### YOUR INSTRUCTIONS
Using the text on a boron-doped silicon carbide supported Pt catalyst, decide whether each of these statements agrees with it, answering yes or no and quoting the exact words that settle it: (a) Adding boron lowers the electrical conductivity of SiC. (b) The average size of the Pt nanoparticles on the B_0.1SiC support is 2.7 nm. (c) Pt/SiC had a larger electrochemically active area than Pt/B_0.1SiC.

### EXTRACTED TEXT
BEGIN

Boron-doped silicon carbide supported Pt catalyst for methanol electrooxidation

1.
State Key Laboratory of Coal Conversion, Institute of Coal Chemistry, Chinese Academy of Sciences, Taiyuan 030001, China;
2.
University of Chinese Academy of Sciences, Beijing 100049, China

摘要

摘要: 以硼掺杂碳化硅（B_0.1SiC）为载体，采用循环伏安法在B_0.1SiC载体上电沉积Pt纳米粒子制备了Pt/B_0.1SiC催化剂。利用X射线光电子能谱、X射线衍射、氮气吸附-脱附、扫描电镜及透射电镜等测试方法对催化剂的晶型、表面性质及形貌进行了表征。结果表明，硼原子掺杂进入SiC晶格并取代了Si 位点，使B_0.1SiC载体的导电性增强；Pt纳米粒子均匀地分布在B_0.1SiC载体上，平均粒径为2.7 nm。与相同条件下制备的Pt/SiC催化剂相比，Pt/B_0.1SiC具有较大的电化学活性表面积、更高的甲醇催化氧化活性和稳定性。
- 甲醇电氧化 /
- 硼掺杂碳化硅 /
- Pt催化剂
Abstract: Boron-doped silicon carbide (B_0.1SiC) synthesized by the carbothermal reduction method was used as support to prepare Pt/B_0.1SiC catalyst by cyclic voltammtric deposition of Pt nanoparticles. The crystal structure, surface property and morphology of the catalysts were studied with X-ray diffraction, X-ray photoelectron spectroscopy, scanning electron microscopy and transmission electron microscopy techniques and N₂ adsorption-desorption experiment. It is shown that B atoms have been incorporated into the SiC lattice sites by substituting Si,which increases the electrical conductivity of SiC. Pt nanoparticles uniformly dispersed on the B_0.1SiC support with an average size of 2.7 nm. The prepared Pt/B_0.1SiC had a larger electrochemically active area and exhibited higher electrocatalytic activity and stability for methanol oxidation than the Pt/SiC synthesized by the same method. This shows that B-doped SiC is a promising support for preparing high-performance methanol oxidation electrocatalysts.

END

### SUPPLIED DATA

BEGIN

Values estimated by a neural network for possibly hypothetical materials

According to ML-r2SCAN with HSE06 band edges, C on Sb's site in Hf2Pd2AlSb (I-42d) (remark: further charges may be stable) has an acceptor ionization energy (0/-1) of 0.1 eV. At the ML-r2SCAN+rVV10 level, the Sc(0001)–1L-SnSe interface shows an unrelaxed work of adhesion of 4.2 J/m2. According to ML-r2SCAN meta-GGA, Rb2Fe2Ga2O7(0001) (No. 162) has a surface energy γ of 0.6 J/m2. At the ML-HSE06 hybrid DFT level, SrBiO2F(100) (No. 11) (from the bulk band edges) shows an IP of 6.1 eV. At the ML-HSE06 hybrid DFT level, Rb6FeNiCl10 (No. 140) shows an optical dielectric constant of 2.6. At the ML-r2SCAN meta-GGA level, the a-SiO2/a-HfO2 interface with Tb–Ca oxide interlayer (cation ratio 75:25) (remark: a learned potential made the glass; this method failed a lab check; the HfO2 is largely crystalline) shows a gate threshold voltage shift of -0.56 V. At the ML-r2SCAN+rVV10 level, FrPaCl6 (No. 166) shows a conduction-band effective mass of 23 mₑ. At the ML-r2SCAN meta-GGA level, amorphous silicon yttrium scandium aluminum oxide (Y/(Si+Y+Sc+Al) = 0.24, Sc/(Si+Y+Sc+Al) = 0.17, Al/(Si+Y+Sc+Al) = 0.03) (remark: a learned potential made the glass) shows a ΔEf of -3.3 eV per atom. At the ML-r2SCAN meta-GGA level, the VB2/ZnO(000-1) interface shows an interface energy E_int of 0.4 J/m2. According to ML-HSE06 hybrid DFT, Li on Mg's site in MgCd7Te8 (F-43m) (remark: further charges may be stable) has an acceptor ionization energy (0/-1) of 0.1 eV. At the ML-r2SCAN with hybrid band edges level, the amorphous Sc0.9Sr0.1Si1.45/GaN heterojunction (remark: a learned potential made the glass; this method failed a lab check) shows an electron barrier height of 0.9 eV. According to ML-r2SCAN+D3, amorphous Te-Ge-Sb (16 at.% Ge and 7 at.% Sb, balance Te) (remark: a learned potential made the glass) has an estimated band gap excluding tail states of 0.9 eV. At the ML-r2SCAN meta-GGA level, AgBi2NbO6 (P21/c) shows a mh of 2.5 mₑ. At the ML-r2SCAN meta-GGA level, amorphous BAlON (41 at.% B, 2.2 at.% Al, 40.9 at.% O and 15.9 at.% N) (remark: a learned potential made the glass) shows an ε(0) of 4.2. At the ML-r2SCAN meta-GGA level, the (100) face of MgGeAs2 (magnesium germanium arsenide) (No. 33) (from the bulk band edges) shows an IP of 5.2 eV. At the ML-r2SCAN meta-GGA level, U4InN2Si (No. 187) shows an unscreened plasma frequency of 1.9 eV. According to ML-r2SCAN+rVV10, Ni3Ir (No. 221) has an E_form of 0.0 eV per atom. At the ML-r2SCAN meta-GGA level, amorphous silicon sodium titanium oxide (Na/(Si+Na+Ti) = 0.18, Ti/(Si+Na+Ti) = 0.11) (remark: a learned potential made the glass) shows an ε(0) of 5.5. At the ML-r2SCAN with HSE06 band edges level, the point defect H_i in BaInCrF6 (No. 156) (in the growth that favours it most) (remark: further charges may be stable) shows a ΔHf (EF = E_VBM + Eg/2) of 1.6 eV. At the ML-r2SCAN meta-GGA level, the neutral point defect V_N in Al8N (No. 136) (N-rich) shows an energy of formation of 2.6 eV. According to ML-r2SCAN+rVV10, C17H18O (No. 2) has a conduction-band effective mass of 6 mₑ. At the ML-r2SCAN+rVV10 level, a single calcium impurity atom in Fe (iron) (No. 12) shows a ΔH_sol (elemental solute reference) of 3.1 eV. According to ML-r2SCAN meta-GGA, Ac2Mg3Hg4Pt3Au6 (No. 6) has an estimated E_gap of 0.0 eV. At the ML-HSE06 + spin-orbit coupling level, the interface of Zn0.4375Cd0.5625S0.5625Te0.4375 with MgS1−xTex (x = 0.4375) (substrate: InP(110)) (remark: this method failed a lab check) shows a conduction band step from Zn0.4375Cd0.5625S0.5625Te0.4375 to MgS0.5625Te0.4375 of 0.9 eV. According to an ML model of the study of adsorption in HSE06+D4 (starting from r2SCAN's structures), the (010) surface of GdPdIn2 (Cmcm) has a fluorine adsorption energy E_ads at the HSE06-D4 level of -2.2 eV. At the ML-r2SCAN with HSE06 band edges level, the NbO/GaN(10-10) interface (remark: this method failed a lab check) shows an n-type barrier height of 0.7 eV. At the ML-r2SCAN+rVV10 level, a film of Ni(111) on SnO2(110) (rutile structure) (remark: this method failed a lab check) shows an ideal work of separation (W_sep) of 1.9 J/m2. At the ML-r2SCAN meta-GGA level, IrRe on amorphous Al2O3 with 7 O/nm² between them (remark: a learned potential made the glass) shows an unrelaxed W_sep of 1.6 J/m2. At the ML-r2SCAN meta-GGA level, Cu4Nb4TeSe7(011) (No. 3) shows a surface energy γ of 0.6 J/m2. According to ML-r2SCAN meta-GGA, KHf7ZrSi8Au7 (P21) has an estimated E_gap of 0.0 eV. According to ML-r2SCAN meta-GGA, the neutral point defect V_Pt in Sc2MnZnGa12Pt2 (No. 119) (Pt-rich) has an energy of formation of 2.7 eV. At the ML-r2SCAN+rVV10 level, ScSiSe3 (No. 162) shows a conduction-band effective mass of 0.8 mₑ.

END

### RESULT OF THIS EXERCISE
(a) No: "B atoms have been incorporated into the SiC lattice sites by substituting Si,which increases the electrical conductivity of SiC".
(b) Yes: "Pt nanoparticles uniformly dispersed on the B_0.1SiC support with an average size of 2.7 nm".
(c) No: "The prepared Pt/B_0.1SiC had a larger electrochemically active area and exhibited higher electrocatalytic activity and stability for methanol oxidation than the Pt/SiC synthesized by the same method".